The pro-Brexit camp is keen to limit immigration from the rest of the EU should the UK leave the bloc, which could change the status of Brits abroad, depending on how other countries treat Brits living within their borders. (A core principle of the EU is that citizens have the freedom to live and work in any other member state.)

“In this referendum, this issue is of a different scale of importance than the UK general election,” Worth says. “If you have a job or children here [in Germany], or you’re studying here, it has potentially a major implication for your life.”

Home and away

The post-Brexit implications for Brits in Germany, and elsewhere in Europe, are unclear. But the fact that long-term expats have no say in this matter thanks to the “15-year rule” puts them in a frustrating limbo.

The issue of voting rights for long-term British expats is what spurred British-born language trainer Nicola Varns to apply for a German passport. Varns has been living and working in Berlin for over 17 years, and was bothered by the fact that that she could neither vote in her home country nor in the one where she pays taxes.

“I knew that if I ever wanted to be able to vote again I would have to get German citizenship—but I didn’t want to give up my British passport,” Varns says. “If I hadn’t found out that you can have both, that would have meant I wouldn’t have been entitled to vote for the rest of my life. Then, the talk of the referendum really compelled me to apply.”

Anyone who has lived in Germany for eight years may apply for German citizenship, provided they pay around €250 ($278) and pass a multiple-choice citizenship test and a language test. The process takes up to 12 months.

Worth, who organizes the “Brits, Brexit (and beer)” gathering in Berlin, says that for many of the British citizens who come to the events, “if push came to shove they would give up the British passport if they needed to, as living in Germany is more important to them.”

The initial idea for the group arose when Worth began to wonder what the British community in Berlin thought about Brexit. He booked a room in a pub and within a week had over 100 signups. He has since organized similar events in Munich, Hamburg, and Cologne.
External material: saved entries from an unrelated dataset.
0.4835, 0.6706], ["O", 0.7146, 0.5596, 0.7893], ["O", 0.5637, 0.2572, 0.7371], ["Pr", 0.9486, 0.0253, 0.8599], ["O", 0.7577, 0.774, 0.8343], ["O", 0.7539, 0.3644, 0.851], ["In", 0.6254, 0.8144, 0.8746], ["O", 0.8028, 0.8968, 0.9026], ["O", 0.2966, 0.1584, 0.7693], ["O", 0.0198, 0.2539, 0.8488], ["O", 0.6648, 0.3299, 0.6218], ["Pr", 0.2349, 0.4107, 0.8713], ["Pr", 0.6515, 0.968, 0.7946], ["In", 0.6443, 0.9842, 0.6523], ["O", 0.5456, 0.0081, 0.9656], ["O", 0.1679, 0.3439, 0.9633], ["O", 0.8378, 0.67, 0.6234], ["Pr", 0.6448, 0.1451, 0.8765], ["O", 0.8168, 0.6503, 0.9665], ["In", 0.4809, 0.1664, 0.6475], ["Pr", 0.9387, 0.7996, 0.9326], ["O", 0.6608, 0.8199, 0.9629], ["O", 0.8241, 0.1933, 0.9095], ["O", 0.9984, 0.5044, 0.6213], ["O", 0.5004, 0.4974, 0.6221], ["Pr", 0.538, 0.5621, 0.8211], ["O", 0.3812, 0.3076, 0.8404], ["In", 0.7163, 0.0019, 0.9373], ["Pr", 0.4151, 0.6064, 0.9329], ["In", 0.3703, 0.7995, 0.7143], ["O", 0.6574, 0.1678, 0.6715], ["O", 0.8547, 0.1708, 0.9654], ["Pr", 0.9557, 0.7746, 0.8055], ["O", 0.8028, 0.983, 0.6797], ["O", 0.1917, 0.5833, 0.8439], ["O", 0.2203, 0.3826, 0.7365], ["In", 0.3641, 0.5643, 0.7612], ["O", 0.5254, 0.1109, 0.7928], ["O", 0.9778, 0.686, 0.8502], ["O", 0.1756, 0.3462, 0.6212], ["O", 0.6718, 0.3247, 0.9651], ["In", 0.2421, 0.6728, 0.8015], ["O", 0.3324, 0.696, 0.9651], ["O", 0.995, 0.83, 0.6803], ["O", 0.2221, 0.4429, 0.7952], ["O", 0.083, 0.0299, 0.8171], ["O", 0.8235, 0.1484, 0.622], ["In", 0.5715, 0.3838, 0.9366], ["O", 0.7329, 0.5607, 0.9105], ["In", 0.3231, 0.0981, 0.8143], ["O", 0.2781, 0.7026, 0.7556], ["O", 0.5005, 0.0071, 0.6231], ["In", 0.9849, 0.3537, 0.938], ["In", 0.7921, 0.5525, 0.8709], ["O", 0.8197, 0.5252, 0.7337], ["In", 0.0537, 0.3724, 0.7133], ["O", 0.9989, 0.5063, 0.9648], ["In", 0.3599, 0.2021, 0.8809], ["In", 0.4706, 0.65, 0.6467], ["In", 0.7176, 0.3395, 0.7032], ["In", 0.4148, 0.0506, 0.7535], ["O", 0.5543, 0.9629, 0.7379], ["O", 0.1421, 0.1366, 0.8942], ["O", 0.8605, 0.2135, 0.7912], ["Pr", 0.3489, 0.9473, 0.9383], ["O", 0.5144, 0.8816, 0.9056], ["O", 0.0128, 0.0124, 0.962], ["O", 0.6404, 0.6548, 0.6708], ["O", 0.5008, 0.1859, 0.9097], ["O", 0.4555, 0.8043, 0.6749], ["Pr", 0.9636, 0.4016, 0.8265], ["In", 0.0554, 0.6632, 0.7421], ["In", 0.1928, 0.1949, 0.9389], ["O", 0.022, 0.3156, 0.6721], ["O", 0.3408, 0.1613, 0.9627], ["In", 0.745, 0.6771, 0.7488], ["O", 0.9816, 0.81, 0.7515], ["O", 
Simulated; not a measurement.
{"formula": "Sr3Mn2O5Cl2", "space_group": "I4/mmm", "property": "band gap", "method": {"name": "HSE06, without phonons or spin–orbit coupling", "program": "dft", "known_error": "In our tests HSE06 and r²SCAN disagreed on which magnets are half-metals, as on Co₂MnSi and Co₂FeSi, and we have no test of one spin's gap against measurement."}, "notes": ["HSE06 exaggerates a metal's splitting of the spins, and can make a half-metal of one that really has no such gap, or no moments.", "The calculation keeps the crystal's symmetry, so it could miss a gap that needs orbitals or charges to order, or atoms to pair.", "The remaining notes are on the crystal's structure and ground state.", "r²SCAN+U can choose the wrong magnetic order, or give one to a crystal that really has none."], "caution": "The crystal's structure or ground state is in some doubt; see the notes after the results.", "structure": {"cell": {"a": 3.955, "c": 23.821}, "sites": [["Sr", "2a", 0, 0, 0], ["Sr", "4e", 0, 0, 0.1553], ["Mn", "4e", 0, 0, 0.4195], ["O", "2b", 0, 0, 0.5], ["O", "8g", 0, 0.5, 0.0887], ["Cl", "4e", 0, 0, 0.2963]], "relaxed_in": "r²SCAN+U (U = 1.7 eV on Mn)", "starting_structure": "a guess, made by putting other elements into another crystal's structure, and relaxing or resizing it with learned potentials"}, "values": {"band_gap_eV": 0.0, "gap_of_one_spin_eV": 4.84, "sizes_of_the_largest_moments_within_atomic_spheres_μB": {"Mn": 3.43}}, "ground_state": {"method": "r²SCAN+U", "program": "dft", "energy_above_hull_meV_per_atom": 1, "band_gap_eV": 0.0, "magnetic_order": "ferromagnetic", "kind_of_order_is_decided_in_this_method": false}, "notes_on_the_results": {"notes": ["It is a half-metal in HSE06: the minority spin has a gap of 4.84 eV, with the Fermi level about 2.3 eV above the gap's lower edge.", "In r²SCAN+U it is a half-metal too.", "The remaining notes are on the crystal's structure and ground state.", "The magnetic order is undecided, since the lowest states are too close to rank with confidence.", "The Mn ions lie on a symmetry axis and, by a rough count from the net moment, may have their d level partly filled, and no run started from a Jahn–Teller distortion that alternates from ion to ion. So r²SCAN+U could have missed a gap that needs such a distortion, or an order of the orbitals or charges.", "The crystal comes out as a metal with its U, which suits insulators: a U favours moments, and an order of charges or orbitals that would open a gap can be missed."]}, "run_times": {"this_property": ["HSE06 single point with band energies (12 atoms, 147 k-points, bands at 5 k-points, spin-polarised): 93 s on 16 vCPUs (Intel Xeon).", "HSE06 single point with band energies (12 atoms, 147 k-points, bands at 5 k-points, spin-polarised): 52 s on 32 vCPUs (Intel Xeon).", "PBEsol+U single point, 2 runs (12 atoms, 25 k-points, spin-polarised): 8 to 9 s each on 4 vCPUs (Intel Xeon).", "PBEsol+U search for the lowest filling of the orbitals (12 atoms, 25 k-points, spin-polarised, light settings): 7 s on 4 vCPUs (Intel Xeon).", "Together these used 54 vCPU-minutes."]}}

0.6145], ["Mg", 0.3321, 0.2526, 0.9408], ["O", 0.5593, 0.2675, 0.815], ["O", 0.0262, 0.7638, 0.5168], ["O", 0.4593, 0.2774, 0.7368], ["O", 0.7905, 0.1133, 0.6711], ["O", 0.1664, 0.2639, 0.7304], ["Al", 0.7207, 0.7234, 0.6134], ["O", 0.7825, 0.393, 0.8161], ["O", 0.2752, 0.7105, 0.746], ["Al", 0.4871, 0.8844, 0.6039], ["O", 0.5091, 0.9865, 0.8981], ["O", 0.2205, 0.3795, 0.8531], ["O", 0.5725, 0.4556, 0.8683], ["Al", 0.962, 0.8612, 0.6629], ["O", 0.6766, 0.8169, 0.873], ["Al", 0.9712, 0.9087, 0.5069], ["Al", 0.5071, 0.3616, 0.7759], ["Al", 0.1353, 0.1444, 0.9291], ["Mg", 0.7216, 0.2154, 0.8276], ["Mg", 0.1934, 0.2103, 0.8435], ["Al", 0.1474, 0.6173, 0.7455], ["Al", 0.4995, 0.9154, 0.9462], ["Al", 0.8738, 0.2598, 0.707], ["O", 0.7862, 0.6944, 0.4914], ["Mg", 0.3724, 0.3343, 0.5037], ["O", 0.1645, 0.1617, 0.558], ["O", 0.8084, 0.3859, 0.9003], ["O", 0.8565, 0.7692, 0.6346], ["O", 0.2246, 0.5391, 0.9392], ["Al", 0.9225, 0.6435, 0.515], ["O", 0.7505, 0.333, 0.6814], ["Al", 0.2644, 0.4824, 0.8152]]}, "structure_after_r2scan": {"lattice_angstrom": [[11.336, 0.0, 0.0], [0.0, 11.336, 0.0], [0.0, 0.0, 32.67]], "sites_fractional": [["Ga", 0.9972, 0.9913, 0.4318], ["Ga", 0.2558, 0.2469, 0.4279], ["Ga", 0.03, 0.5234, 0.438], ["Ga", 0.2412, 0.7344, 0.4328], ["Ga", 0.5201, 0.0202, 0.4366], ["Ga", 0.7326, 0.246, 0.4246], ["Ga", 0.4602, 0.4627, 0.4323], ["Ga", 0.7876, 0.7684, 0.4381], ["As", 0.1224, 0.3776, 0.3916], ["As", 0.3749, 0.1096, 0.3892], ["As", 0.1281, 0.8728, 0.3902], ["As", 0.3762, 0.6222, 0.3907], ["As", 0.6192, 0.385, 0.3875], ["As", 0.8807, 0.128, 0.3908], ["As", 0.6328, 0.8722, 0.3965], ["As", 0.8837, 0.6248, 0.3934], ["Ga", 0.0019, 0.2539, 0.3466], ["Ga", 0.2496, 0.9957, 0.3456], ["Ga", 0.0002, 0.7499, 0.347], ["Ga", 0.2492, 0.501, 0.3468], ["Ga", 0.4959, 0.2466, 0.3472], ["Ga", 0.7496, 0.997, 0.3483], ["Ga", 0.5046, 0.7512, 0.349], ["Ga", 0.7533, 0.5045, 0.3472], ["As", 0.125, 0.125, 0.3036], ["As", 0.375, 0.375, 0.3036], ["As", 0.125, 0.625, 0.3036], ["As", 0.375, 0.875, 0.3036], ["As", 0.625, 0.125, 0.3036], ["As", 0.875, 0.375, 0.3036], ["As", 0.625, 0.625, 0.3036], ["As", 0.875, 0.875, 0.3036], ["Ga", 0.0, 0.0, 0.2603], ["Ga", 0.25, 0.25, 0.2603], ["Ga", 0.0, 0.5, 0.2603], ["Ga", 0.25, 0.75, 0.2603], ["Ga", 0.5, 0.0, 0.2603], ["Ga", 0.75, 0.25, 0.2603], ["Ga", 0.5, 0.5, 0.2603], ["Ga", 0.75, 0.75, 0.2603], ["As", 0.125, 0.375, 0.2169], ["As", 0.375, 0.125, 0.2169], ["As", 0.125, 0.875, 0.2169], ["As", 0.375, 0.625, 0.2169], ["As", 0.625, 0.375, 0.2169], ["As", 0.875, 0.125, 0.2169], ["As", 0.625, 0.875, 0.2169], ["As", 0.875, 0.625, 0.2169], ["Ga", 0.0, 0.25, 0.1735], ["Ga", 0.25, 0.0, 0.1735], ["Ga", 0.0, 0.75, 0.1735], ["Ga", 0.25, 0.5, 0.1735], ["Ga", 0.5, 0.25, 0.1735], ["Ga", 0.75, 0.0, 0.1735], ["Ga", 0.5, 0.75, 0.1735], ["Ga", 0.75, 0.5, 0.1735], ["As", 0.125, 0.125, 0.1301], ["As", 0.375, 0.375, 0.1301], ["As", 0.125, 0.625, 0.1301], ["As", 0.375, 0.875, 0.1301], ["As", 0.625, 0.125, 0.1301], ["As", 0.875, 0.375, 0.1301], ["As", 0.625, 0.625, 0.1301], ["As", 0.875, 0.875, 0.1301], ["Ga", 0.9987, 0.9994, 0.0853], ["Ga", 0.2491, 0.2499, 0.0841], ["Ga", 0.0061, 0.4976, 0.0844], ["Ga", 0.2403, 0.7549, 0.084], ["Ga", 0.5041, 0.9991, 0.0877], ["Ga", 0.7471, 0.2524, 0.0882], ["Ga", 0.4939, 0.5075, 0.0876], ["Ga", 0.7516, 0.7461, 0.0874], ["As", 0.1167, 0.3643, 0.0355], ["As", 0.3943, 0.1349, 0.0447], ["As", 0.1192, 0.8828, 0.0367], ["As", 0.3611, 0.6177, 0.0408], ["As", 0.6348, 0.3948, 0.0478], ["As", 0.8531, 0.1144, 0.0455], ["As", 0.6275, 0.8719, 0.0456], ["As", 0.8806, 0.6294, 0.0435], ["Ga", 0.9601, 0.2356, 0.9987], ["Ga", 0.2801, 0.9985, 0.0032], ["Ga", 0.9572, 0.7783, 0.9944], ["Ga", 0.2657, 0.4759, 0.9925], ["Ga", 0.5113, 0.287, 0.0038], ["Ga", 0.7282, 0.0057, 0.9939], ["Ga", 0.4821, 0.7604, 0.0069], ["Ga", 0.7757, 0.4841, 0.0004], ["Mg", 0.8708, 0.7446, 0.7537], ["O", 0.9267, 0.9334, 0.8881], ["O", 0.296, 0.3735, 0.5593], ["O", 0.2826, 0.1329, 0.8023], ["Al", 0.7691, 0.4411, 0.7672], ["O", 0.8638, 0.1696, 0.5982], ["O", 0.1697, 0.7666, 0.8943], ["O", 0.5098, 0.247, 0.527], ["Al", 0.1892, 0.6494, 0.6612], ["Mg", 0.1045, 0.92, 0.8655], ["O", 0.2336, 0.8621, 0.8238], ["O", 0.3895, 0.9302, 0.6438], ["Mg", 0.0537, 0.3453, 0.764], ["Al", 0.1139, 0.6447, 0.921], ["Mg", 0.1868, 0.6963, 0.514], ["Al", 0.5378, 0.1673, 0.5739], ["Al", 0.5271, 0.2942, 0.8676], ["O", 0.1893, 0.3025, 0.6312], ["O", 0.1776, 0.9877, 0.7426], ["Mg", 0.584, 0.4409, 0.59], ["O", 0.4251, 0.9882, 0.7383], ["Al", 0.6071, 0.6047, 0.7501], ["O", 0.4123, 0.8398, 0.5595], ["O", 0.5599, 0.7473, 0.6296], ["O", 0.0553, 0.0193, 0.4862], ["O", 0.5547, 0.7657, 0.9549], ["O", 0.51, 0.9263, 0.8114], ["O", 0.3822, 0.3663, 0.9809], ["O", 0.2581, 0.0962, 0.9592], ["Al", 0.3983, 0.6838, 0.7216], ["O", 0.6155, 0.4425, 0.7579], ["O", 0.6103, 0.2689, 0.6079], ["Al", 0.8587, 0.1348, 0.5483], ["Mg", 0.1629, 0.2008, 0.6769], ["O", 0.9965, 0.6829, 0.9521], ["O", 0.388, 0.1665, 0.5962], ["Mg", 0.0858, 0.4241, 0.6513], ["O", 0.3793, 0.8807, 0.9823], ["O", 0.7528, 0.5733, 0.9557], ["O", 0.8169, 0.07, 0.824], ["O", 0.6969, 0.7862, 0.5652], ["O", 0.5857, 0.5673, 0.547], ["O", 0.2916, 0.7986, 0.482], ["O", 0.4374, 0.4889, 0.4864], ["Al", 0.6651, 0.2094, 0.6547], ["Al", 0.635, 0.2113, 0.4986], ["O", 0.0003, 0.9495, 0.8081], ["Mg", 0.9869, 0.6528, 0.6165], ["O", 0.1355, 0.5437, 0.6961], ["O", 0.3386, 0.6944, 0.6695], ["Mg", 0.8836, 0.532, 0.9179], ["O", 0.7684, 0.5895, 0.7378], ["O", 0.7474, 0.3112, 0.4783], ["Al", 0.8373, 0.4868, 0.5937], ["O", 0.5221, 0.7277, 0.4979], ["Al", 0.8663, 0.9246, 0.838], ["Mg", 0.3462, 0.9796, 0.7989], ["Al", 0.1582, 0.4238, 0.9014], ["O", 0.6019, 0.2515, 0.9584], ["O", 0.5639, 0.0121, 0.5928], ["Mg", 0.6764, 0.6908, 0.9227], ["Al", 0.5602, 0.1247, 0.9215], ["Al", 0.1786, 0.1338, 0.7637], ["O", 0.054, 0.1913, 0.7981], ["O", 0.1363, 0.0799, 0.8824], ["O", 0.2024, 0.2351, 0.4804], ["O", 0.7828, 0.1082, 0.9431], ["Mg", 0.1205, 0.8519, 0.7756], ["O", 0.8573, 0.902, 0.9727], ["O", 0.6171, 0.6333, 0.8058], ["Al", 0.4412, 0.134, 0.7155], ["O", 0.8747, 0.1204, 0.7432], ["Mg", 0.7901, 0.491, 0.6786], ["O", 0.9828, 0.2316, 0.6726], ["O", 0.4356, 0.2141, 0.9005], ["O", 0.0427, 0.5241, 0.8947], ["Al", 0.4218, 0.8502, 0.507], ["Al", 0.8673, 0.3632, 0.5089], ["O", 0.3148, 0.1153, 0.6807], ["Al", 0.7201, 0.7064, 0.8369], ["O", 0.8192, 0.7961, 0.8107], ["O", 0.8911, 0.8841, 0.4579], ["Mg", 0.2912, 0.9487, 0.6974], ["O", 0.7697, 0.5987, 0.8723], ["O", 0.6551, 0.2049, 0.886], ["O", 0.9278, 0.4897, 0.638], ["O", 0.9946, 0.9864, 0.6468], ["O", 0.1425, 0.4832, 0.7802], ["O", 0.8892, 0.3706, 0.7416], ["O", 0.8428, 0.3368, 0.9779], ["O", 0.9439, 0.495, 0.4895], ["O", 0.8797, 0.8727, 0.7112], ["Mg", 0.7025, 0.9594, 0.5585], ["O", 0.8002, 0.392, 0.5554], ["Al", 0.4502, 0.6005, 0.521], ["Al", 0.6531, 0.6926, 0.5252], ["Al", 0.7224, 0.4509, 0.8631], ["O", 0.3103, 0.6106, 0.5446], ["O", 0.8735, 0.9782, 0.5415], ["Al", 0.2805, 0.745, 0.8564], ["O", 0.0045, 0.1123, 0.9576], ["O", 0.0757, 0.7536, 0.6556], ["O", 0.1624, 0.2915, 0.9291], ["O", 0.4331, 0.7501, 0.8663], ["O", 0.4018, 0.4532, 0.7989], ["O", 0.9018, 0.6058, 0.5669], ["Al", 0.0997, 0.1601, 0.5105], ["Al", 0.5282, 0.8698, 0.8604], 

0.2853, 0.6834, 0.7589], ["O", 0.2516, 0.2263, 0.7412], ["Be", 0.5621, 0.5577, 0.7777], ["O", 0.314, 0.4022, 0.7882], ["Be", 0.8418, 0.3429, 0.5391], ["Be", 0.1361, 0.5324, 0.8255], ["O", 0.3587, 0.386, 0.5668], ["O", 0.5348, 0.9689, 0.634], ["Be", 0.7759, 0.8764, 0.7816], ["Be", 0.3983, 0.9987, 0.5677], ["Be", 0.5432, 0.6252, 0.6216], ["Be", 0.6341, 0.553, 0.5433], ["O", 0.8963, 0.984, 0.8996], ["O", 0.724, 0.6165, 0.5092], ["O", 0.0708, 0.3431, 0.9114], ["O", 0.5206, 0.2022, 0.9191], ["Be", 0.8018, 0.4011, 0.6868], ["O", 0.5359, 0.8976, 0.7049], ["O", 0.4814, 0.2061, 0.638], ["O", 0.5932, 0.382, 0.6162], ["Be", 0.9918, 0.3843, 0.7805], ["Be", 0.5423, 0.4218, 0.661], ["O", 0.1857, 0.5353, 0.9449]]}, "definitions": "The barrier for holes is the channel's valence edge less the insulator's, and that for electrons is the insulator's conduction edge less the channel's. By our own rule, the glass's valence edge passes over one filled level for every 20 anions, which in oxides usually puts it 0.2 to 0.7 eV under the highest, and with nitrogen can put it further. Its conduction edge passes over up to as many empty levels that are spread over fewer than ten atoms.", "run_times": ["r²SCAN and HSE06 on the channel's crystal in our DFT code (8 atoms): 28 s on 16 vCPUs (AMD EPYC).", "melt, quench and vibrations of the glass with PET-MAD, 6 runs (152 atoms): 3,662 to 5,825 s each on 4 vCPUs (AMD EPYC).", "r²SCAN relaxation of the glass in our DFT code, 6 runs (152 atoms): 61 to 230 s each on 16 vCPUs (AMD EPYC, Intel Xeon).", "levels of the glass in our DFT code, once with HSE06 and twice with dielectric-dependent PBE0, 6 runs (152 atoms): 126 to 235 s each on 16 vCPUs (AMD EPYC, Intel Xeon).", "melt and quench of the insulator on the channel with PET-MAD, 10 runs (310 atoms): 820 to 2,294 s each on 16 vCPUs (AMD EPYC, Intel Xeon).", "r²SCAN relaxation of the stack in our DFT code, 10 runs (310 atoms): 160 to 337 s each on 16 vCPUs (AMD EPYC, Intel Xeon)."]}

The practical purpose of the meet-ups is to promote voter registration, explain the ins and outs of postal versus proxy voting, and to explain the process of applying for German citizenship for those so inclined.

Silent majority

Worth described the feeling among Brits in Berlin about Brexit as “confused, resigned, and bewildered.” There’s a lack of clear government guidance for expats, who must jump through hoops with local councils back in the UK if they want to vote remotely.

It’s difficult to get clear data on how many out of the 140,000 Brits living in Germany have voting rights, or have already signed up to vote in the referendum. Since citizens in the UK don’t have to “sign out” when they leave the country—unlike in Germany, where it’s compulsory to register your comings and goings—there is no system to record that data.

“In the 2015 general election, there were only 106,000 of 5 million Brits abroad who were on the electoral register,” said Worth. “That statistic is from the British embassy in Bahrain, and it’s the only stat we’ve got.”

The Local surveyed more than 2,700 British expats across the EU and found that two-thirds of them supported staying in the bloc. But half of people who said they weren’t planning to vote in the referendum cited the complicated registration process as the reason.

Natasha Daniels, a translator and civil servant in the German Justice Ministry in Berlin, recently got the paperwork to start the dual nationality process. “I’ve been in Germany for 16 years, and toying with idea of gaining dual citizenship for a long time, but Brexit really brought it home—it was a real shock that the referendum was going to take place so quickly,” she says.

When Daniels went to her local municipal offices to get the German citizenship papers, the woman behind the counter laughed when she heard she was English—she said there had been a recent rush of Brits asking for application forms.